Gomez: He has my father's eyes.
Morticia: Gomez, take those out of his mouth.

  • Suppressed Mammaries: Christina Ricci had her breasts tied down when she played Wednesday. Puberty did not miss her. In what was almost assuredly a reference to this fact, her first scene in Now and Then has her duct taping her breasts down after complaining about them getting bigger.
  • Suspiciously Specific Denial: Debbie: "I can show you all my references so you know I'm not a homicidal maniac."
  • Terrible Interviewees Montage: Inverted in the second movie; it's not the nanny interviewees who are terrible, it's the children. And while the one who gets the job seems perfect, she's really the worst.
  • The Un-Smile: Wednesday, in one of the most horrific examples of this trope ever.

Amanda: She's scaring me!

  • Villainous Breakdown: Debbie's failed attempts to murder Fester has put her over the edge.
  • The Voiceless: Lurch never talks, only growls and grunts. For the record, the character was intended to be mute in the show as well, but the actor ad-libbed the classic "You rang?" line and it was too funny to not capitalize.
  • Wallpaper Camouflage: Wednesday.
  • What Do You Mean It's Not Heinous?: After Pubert becomes blonde and rosy-cheeked, Grandmama is explaining that this change can become permanent. Of course, this is the Addams we're talking about, so it's a subversion.

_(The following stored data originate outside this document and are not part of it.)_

Sc2AlF9 (P-3m1), electrons by r2SCAN + spin-orbit coupling (remark: The electrons are so heavy that they may hop rather than move in bands, which the calculation assumes) => thermopower at 600 K for a doping level of 1e+18 cm⁻³ -880 μV/K, thermopower at 600 K for a doping level of 1e+19 cm⁻³ -682 μV/K, thermopower at 600 K for a doping level of 1e+20 cm⁻³ -483 μV/K, thermopower at 600 K for a doping level of 1e+21 cm⁻³ -285 μV/K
First-principles data

Calculations on the Mo$_2$Sb$_3$(100) surface (space group C2/m) (film 11.8 angstroms in thickness) with DFT-PBEsol yield a surface energy of 0.73 J m-2.
Calculations on Sc substituting for La in LaAu5 (space group P6/mmm) (1 in 6) with MACE-MPA-0 (machine-learned potential) yield a ΔE$_{sub}$ of 1.05 eV.
Calculations on In$_2$GaSb$_3$ (space group P2$_1$) with PBEsol+D3 (remark: doubtful: the k-points may have missed a band edge, or a crossing of bands) yield a calculated highest occupied to lowest unoccupied eigenvalue gap of 0.039 eV.
With DFT-HSE06, we obtain for the (100) surface of KNaNbOF5 (space group P4/nmm) (6.0 Å film) a calculated lowest direct bandgap of 6.679 eV.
Simulation summary

crystal, symmetry, case, functional, remark, result
Hf4N5Nb, I4/mmm, -, r2SCAN, -, atomic volume 11.4 Å3/atom
CdInPtZn, P4mm, -, MACE-MPA-0 (machine-learned potential), -, Voigt–Reuss–Hill shear modulus 21.63 GPa; isotropic Young's modulus in the Voigt–Reuss–Hill (VRH) scheme 59.85 GPa; elastic stiffness coefficient c11 88.31 GPa; elastic stiffness coefficient c12 76.33 GPa; elastic stiffness coefficient c13 72.14 GPa; elastic stiffness coefficient c33 188.2 GPa
Si2WZr, Pmc21, on the lattice of WTiSi2, r2SCAN, -, avg. NN distance rNN 2.465 Å; mean bond length between the Zr site and its 7 nearest neighbours 2.591 Å
Al3Ir, R-3m, "-2.4% uniaxial strain along [1-100], other dimensions held", LAK, doubtful, average vF 7.018 10⁵ m/s
Se6Sn2V, P-3m1, +3.38% shear strain between [11-20] and [0001], PBE+D3(BJ), -, avg. NN distance rNN 2.646 Å; shortest bond length from Sn to its first coordination sphere 2.692 Å; longest Sn–neighbour distance in the first coordination sphere 2.713 Å
NiCu, P-6m2, -, MACE-MPA-0 (machine-learned potential), -, atomic volume 11.4 Å3/atom
InCu7O4, C2/m, -2% biaxial strain in the (001) plane, HSE06+D3(BJ), -, theoretical min. direct gap 1.291 eV
Mn2O7Ta2, Fd-3m, spins ferromagnetic, r2SCAN, -, magnetic moment 0.91 μ_B/atom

Simulation summary

We ran G0W0@PBE on InKSe₂ in C2/c (on the r2SCAN+rVV10 structure) and found that its computed energy gap is 2.9 eV. As measured, InKSe2 (C2/c) has an optical gap of 2.71 eV (at an unstated temperature, from a Tauc plot of absorption, on a film).
When Na2Ga2GeS6 in Fdd2 (on the r2SCAN structure) is calculated with HSE06 with spin-orbit coupling, the computed energy gap is 3.9 eV. In the lab, Na2Ga2GeS6 (Fdd2) shows a band gap of 3.29 eV (orthorhombic).
When InNd₄S₉Sb in P4₃2₁2 (on the r2SCAN structure) is calculated with LAK (remark: 4f levels left out), the computed energy gap is 2.9 eV. When InNd4S9Sb (tetragonal) is measured, the band gap is 2.12 eV.
When Ga₄GePb₄S₁₂ in P4̄2₁c is calculated with HSE06+D3, the computed energy gap is 3.0 eV. In experiments on Ga4GePb4S12 (P-421c), the band gap is 2.35 eV (optical spectrum).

Calculated properties

| crystal | space group | method | formation energy [eV/atom] | measured |
|---|---|---|---|---|
| Cu2MgSnSe4 | I-4 | DFT-r2SCAN | -0.62 | - |
| orthorhombic GaRbSb4 | Pnma | r2SCAN+rVV10 | -0.32 | - |
| Na2SO3 | P-3 | HSE06+D3 | -1.82 | formation enthalpy -263.1 kcal/mol (298 K) |
| orthorhombic Cd5O24Zn19 | Pmm2 | DFT-HSE06 | -1.41 | - |
| tetragonal Ba2MoO4 | I4/mmm | DFT-r2SCAN | -2.71 | - |
| monoclinic Hg4K3RbSb4Se2Te10 | Pm | DFT-r2SCAN | -0.49 | - |
| trigonal InSb7Sn4 | P3m1 | r2SCAN+rVV10 | 0.05 | - |
| rhombohedral AgCuIn2S4 | R3m | DFT-r2SCAN | -0.54 | - |
| trigonal Al3CN3Si | P3m1 | DFT-r2SCAN | -1.27 | - |
| rhombohedral As3Sb4Sn | R3m | DFT-r2SCAN | 0.00 | - |
| orthorhombic K2N | Fmmm | optB86b-vdW | -0.06 | - |
| hexagonal P2SSc3 | P63/mmc | DFT-r2SCAN | -1.88 | - |
| monoclinic BaFe2O4 | P21 | r2SCAN+U | -2.16 | - |
| monoclinic N24Ta16TiZr3 | C2/m | DFT-r2SCAN | -1.36 | - |
| orthorhombic MoNbSi | Fmmm | DFT-PBEsol | -0.48 | - |
| Fe3Co2 | R-3m | DFT-r2SCAN | -0.16 | - |
| α-IrLi2O3 | C2/m | r2SCAN+rVV10 | -1.58 | - |
| orthorhombic FOSb | P212121 | r2SCAN+D4 | -1.90 | - |
| hexagonal HNa | P63/mmc | DFT-r2SCAN | -0.24 | HNa (Fm-3m): formation enthalpy -56 kJ/mol, or -0.29 eV/atom (298 K, calorimetry) |
| hexagonal B6Be2NbZr3 | P6/mmm | DFT-r2SCAN | -0.86 | - |
| monoclinic Ge4O18Si5 | C2/c | DFT-r2SCAN | -2.45 | - |
| CuGa | R3 | DFT-r2SCAN | -0.03 | - |
| InCr2Te4 | Fd-3m | DFT-r2SCAN | -0.45 | - |
| rhombohedral Al4Be16Rh3Ru | R3m | DFT-r2SCAN | -0.55 | - |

Simulation summary

Ga1 S6 Y3 (Cmc2<sub>1</sub>, orthorhombic) by r2SCAN (remark: without LO-TO splitting) -> highest zone-center phonon 373 cm⁻¹
Fe2O2(TeO3) (P21/c) by r2SCAN+U (remark: without LO-TO splitting) -> highest zone-center phonon 773 cm⁻¹
La1 Mo1 O4 (P2<sub>1</sub>/c, monoclinic) by r2SCANh (remark: without LO-TO splitting) -> highest zone-center phonon 860 cm⁻¹
In2 P4 Sn1 Zn1 (I-42m, tetragonal) by r2SCAN (remark: without LO-TO splitting) -> highest zone-center phonon 354 cm⁻¹
Ba1 O5 Sr4 (C2/m, monoclinic) by PBE0 (remark: without LO-TO splitting) -> highest zone-center phonon 415 cm⁻¹
La1 Pa1 Se4 (R-3m, rhombohedral) by r2SCANh (remark: without LO-TO splitting) -> highest zone-center phonon 199 cm⁻¹
Ga2 O7 Si2 (P2<sub>1</sub>/c, monoclinic) by r2SCAN (remark: without LO-TO splitting) -> highest zone-center phonon 1196 cm⁻¹
Cl6 Se1 Tl2 (Fm-3m, cubic) by HSEsol (remark: without LO-TO splitting) -> highest zone-center phonon 306 cm⁻¹
Ga1 Ge1 Te1 (R-3m, rhombohedral) by r2SCAN+rVV10 (remark: without LO-TO splitting) -> highest zone-center phonon 297 cm⁻¹; vs lab value: highest zone-centre phonon 296 cm⁻¹ (alpha, trigonal layered, 300 K, Raman scattering)
Ca5 O6 V1 (C2/m, monoclinic) by r2SCAN (remark: without LO-TO splitting) -> highest zone-center phonon 491 cm⁻¹
Ag2 Cd1 S2 Se2 Si1 (C2, monoclinic) by r2SCAN (remark: without LO-TO splitting) -> highest zone-center phonon 493 cm⁻¹
F7 Sr1 Ta1 (P2<sub>1</sub>/m, monoclinic) by r2SCAN0 (remark: without LO-TO splitting) -> highest zone-center phonon 683 cm⁻¹
Li2CdSnS4 (Pmn21) by r2SCAN+rVV10 (remark: without LO-TO splitting) -> highest zone-center phonon 407 cm⁻¹
O8 Pb2 Ti3 (Cm, monoclinic) by r2SCAN (remark: without LO-TO splitting) -> highest zone-center phonon 697 cm⁻¹
CuAu-I GaAlAs<sub>2</sub> by r2SCANh (remark: without LO-TO splitting) -> highest zone-center phonon 379 cm⁻¹
Ge2 In2 O7 (Fd-3m, cubic) by r2SCANh (remark: without LO-TO splitting) -> highest zone-center phonon 838 cm⁻¹
Ca1 O4 Y2 (Fd-3m, cubic) by PBE0 (remark: without LO-TO splitting) -> highest zone-center phonon 565 cm⁻¹
Ag7 F31 Hf6 (R-3, rhombohedral) by r2SCAN0 (remark: without LO-TO splitting) -> highest zone-center phonon 603 cm⁻¹
Al2 O4 Sr1 (C2, monoclinic) by r2SCAN+rVV10 (remark: without LO-TO splitting) -> highest zone-center phonon 926 cm⁻¹
In2 O5 V1 (Pnma, orthorhombic) by r2SCAN+U (remark: without LO-TO splitting) -> highest zone-center phonon 795 cm⁻¹
Na3Sr2TaO6 (C2/m) by PBE0 (remark: without LO-TO splitting) -> highest zone-center phonon 677 cm⁻¹
In3 S6 Sc1 (R3, rhombohedral) by r2SCAN (remark: without LO-TO splitting) -> highest zone-center phonon 337 cm⁻¹
Y3TaO7 (C2221) by r2SCAN (remark: without LO-TO splitting) -> highest zone-center phonon 893 cm⁻¹
Li2 Mg3 Si2 (R3m, rhombohedral) by r2SCANh (remark: without LO-TO splitting) -> highest zone-center phonon 403 cm⁻¹
ilmenite-type MgSnO3 (R-3) by PBE0 (remark: without LO-TO splitting) -> highest zone-center phonon 651 cm⁻¹
B3 Li3 O9 Sb2 (P2<sub>1</sub>/c, monoclinic) by r2SCANh (remark: without LO-TO splitting) -> highest zone-center phonon 1433 cm⁻¹
Mg2SnGeN4 (Pmn21) by r2SCANh (remark: without LO-TO splitting) -> highest zone-center phonon 747 cm⁻¹
O3 Sr1 Zn2 (Cmc2<sub>1</sub>, orthorhombic) by r2SCAN0 (remark: without LO-TO splitting) -> highest zone-center phonon 597 cm⁻¹
Bi3 Sb1 Te6 (R3m, rhombohedral) by r2SCAN+rVV10 (remark: without LO-TO splitting) -> highest zone-center phonon 163 cm⁻¹
Fe1 Gd3 O6 (Cmc2<sub>1</sub>, orthorhombic) by r2SCAN+rVV10 (remark: without LO-TO splitting) -> highest zone-center phonon 656 cm⁻¹
B36 C1 Si9 Sr3 (R3m, rhombohedral) by r2SCAN (remark: without LO-TO splitting) -> highest zone-center phonon 1025 cm⁻¹
α-quartz-type GaAsO<sub>4</sub> by r2SCANh (remark: without LO-TO splitting) -> highest zone-center phonon 983 cm⁻¹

Calculated properties

DFT (PBEsol) run on ordered ZnS0.5Te0.5 (R3m, rhombohedral), strained +5.4% in shear between [0001] and [1-100] finished: calculated minimum direct energy gap = 0.271 eV
HSE06 hybrid DFT run on CrCuTe4 (P2/m, monoclinic), under biaxial strain of +3% in the (100) plane finished: cell volume per atom = 28.2 Å3/atom
r2SCAN meta-GGA run on GaAl4P2As3 (I-4m2), +1.5% uniaxial strain along [110], other dimensions held (remark: without LO-TO splitting) finished: ω_max(Γ) = 432 cm-1
N12 run on GaRhF6 (R-3, rhombohedral) finished: electron effective mass = 2.97 m_0
TM run on Be3CdSeTe3 (R3m, rhombohedral) finished: formation energy = -0.33 eV atom⁻¹
r2SCAN meta-GGA run on ordered Cd0.5Mg0.5S0.5Te0.5 (Pmm2, orthorhombic), -2.25% equibiaxial strain in (100), other strain components zero finished: lowest zone-center optical phonon frequency (negative if imaginary) = 51.34 cm-1, ⟨ε_∞⟩ = 5.447, long-wavelength index of refraction (isotropic average) = 2.334
DFT-LDA run on Ta2Nb2CN (P3m1) finished: cell volume per atom = 13.3 Å3/atom
r2SCAN meta-GGA run on Cu4Si (Im-3m, cubic) finished: cell volume per atom = 14.8 Å3/atom
optB88-vdW run on ScTaMo4 (F-43m, cubic) finished: density of states N(E) averaged over approximately E_F ± 0.2 eV = 0.525 states/eV per atom
DFT-LDA run on Sc4Sb3S (Cmmm) finished: cell volume per atom = 21.9 Å3/atom
DFT (PBEsol) run on Pb3S2Se (P-3m1) (remark: without LO-TO splitting) finished: ω_max(Γ) = 228 cm-1
HSE06 hybrid DFT run on ordered Hg0.25Zn0.75Se0.5Te0.5 (R3m, rhombohedral), uniaxial [1-100] strain of -1% finished: cell volume per atom = 27.4 Å3/atom
DFT-LDA run on calcium stannate (R-3, rhombohedral), under biaxial strain of +2% in the (0001) plane finished: cell volume per atom = 13.4 Å3/atom; vs observed: unstrained CaSnO3 (R-3): volume 13.29 Å³/atom (diffraction)
Stillinger-Weber (force field) run on CdHg5S4Te2 (P3m1, trigonal), uniaxial [11-20] strain of +1% finished: cell volume per atom = 27.6 Å3/atom
DFT (PBEsol) run on Pb5Se7 (C2/m) finished: Θ_D (elastic) = 120.4 K
r2SCAN+SOC run on L12 TiCo3, under biaxial strain of -3.6% in the (111) plane (remark: doubtful) finished: density of states N(E) averaged over approximately E_F ± 0.2 eV = 0.811 states/eV per atom, highest spin magnetic moment among all atomic sites = 1.211 Bohr magnetons, maximum absolute site-resolved orbital moment m_orb = 0.048 Bohr magnetons
r2SCAN+rVV10 run on Nb2Ni2GeSi (P4mm) finished: density of states N(E) averaged over approximately E_F ± 0.2 eV = 0.789 states/eV per atom
HSE06 hybrid DFT run on SrCaPt2Ga (Imm2) finished: Θ_D (elastic) = 237.4 K
r2SCAN meta-GGA run on EuNiZnAl2 (I4mm, tetragonal) finished: C13 = 63.68 GPa, C33 = 111.6 GPa, C44 = 49.58 GPa, highest spin magnetic moment among all atomic sites = 6.753 Bohr magnetons, Poisson's ratio (Hill) = 0.297, speed of sound (longitudinal, polycrystalline) = 4.603 km s⁻¹
MACE-MPA-0 (machine-learned potential) run on iron(II) oxide (Cmc21, orthorhombic), with the lattice vectors of CoO (remark: doubtful) finished: highest Gamma-point phonon wavenumber of the calculated cell = 436.0 cm-1
BLYP run on Ca3CuAg2 (P4/mmm, tetragonal) finished: cell volume per atom = 25.4 Å3/atom
DFT (PBEsol) run on Sr4AsSbBr2 (P2/m) (remark: doubtful) finished: ⟨ε_∞⟩ = 6.508, long-wavelength index of refraction (isotropic average) = 2.551
HSE06 hybrid DFT run on ZnSe (R3m), -2% biaxial strain in the (0001) plane finished: lowest zone-center optical phonon frequency (negative if imaginary) = 43.66 cm-1
WC run on CaLa2Mg (P4/mmm, tetragonal) finished: density of states N(E) averaged over approximately E_F ± 0.2 eV = 1.025 states/eV per atom, mean magnitude of the group velocity on the Fermi surface = 2.679 10⁵ m/s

Grandmama: We're talking dimples!
Gomez: Not in this house!

  • What Happened to the Mouse?: It's mentioned that the "Black Widow" has killed at least three husbands, but we only ever learn the fates of two of them.
      • One of Debbie's previous identities (as shown by the headshots kept on her wall) is Kathie Lee Gifford -- so perhaps Monday Night Football has a different announcer in the Addams Family universe...
  • Who Even Needs a Brain?: At one point Gomez and Fester are cheerfully reminiscing about all the (violent) pranks they pulled on each other as kids. Fester casually mentions that one time he waited until Gomez was asleep, then opened his his head and removed his brains. Gomez is surprised and sort of impressed by this revelation.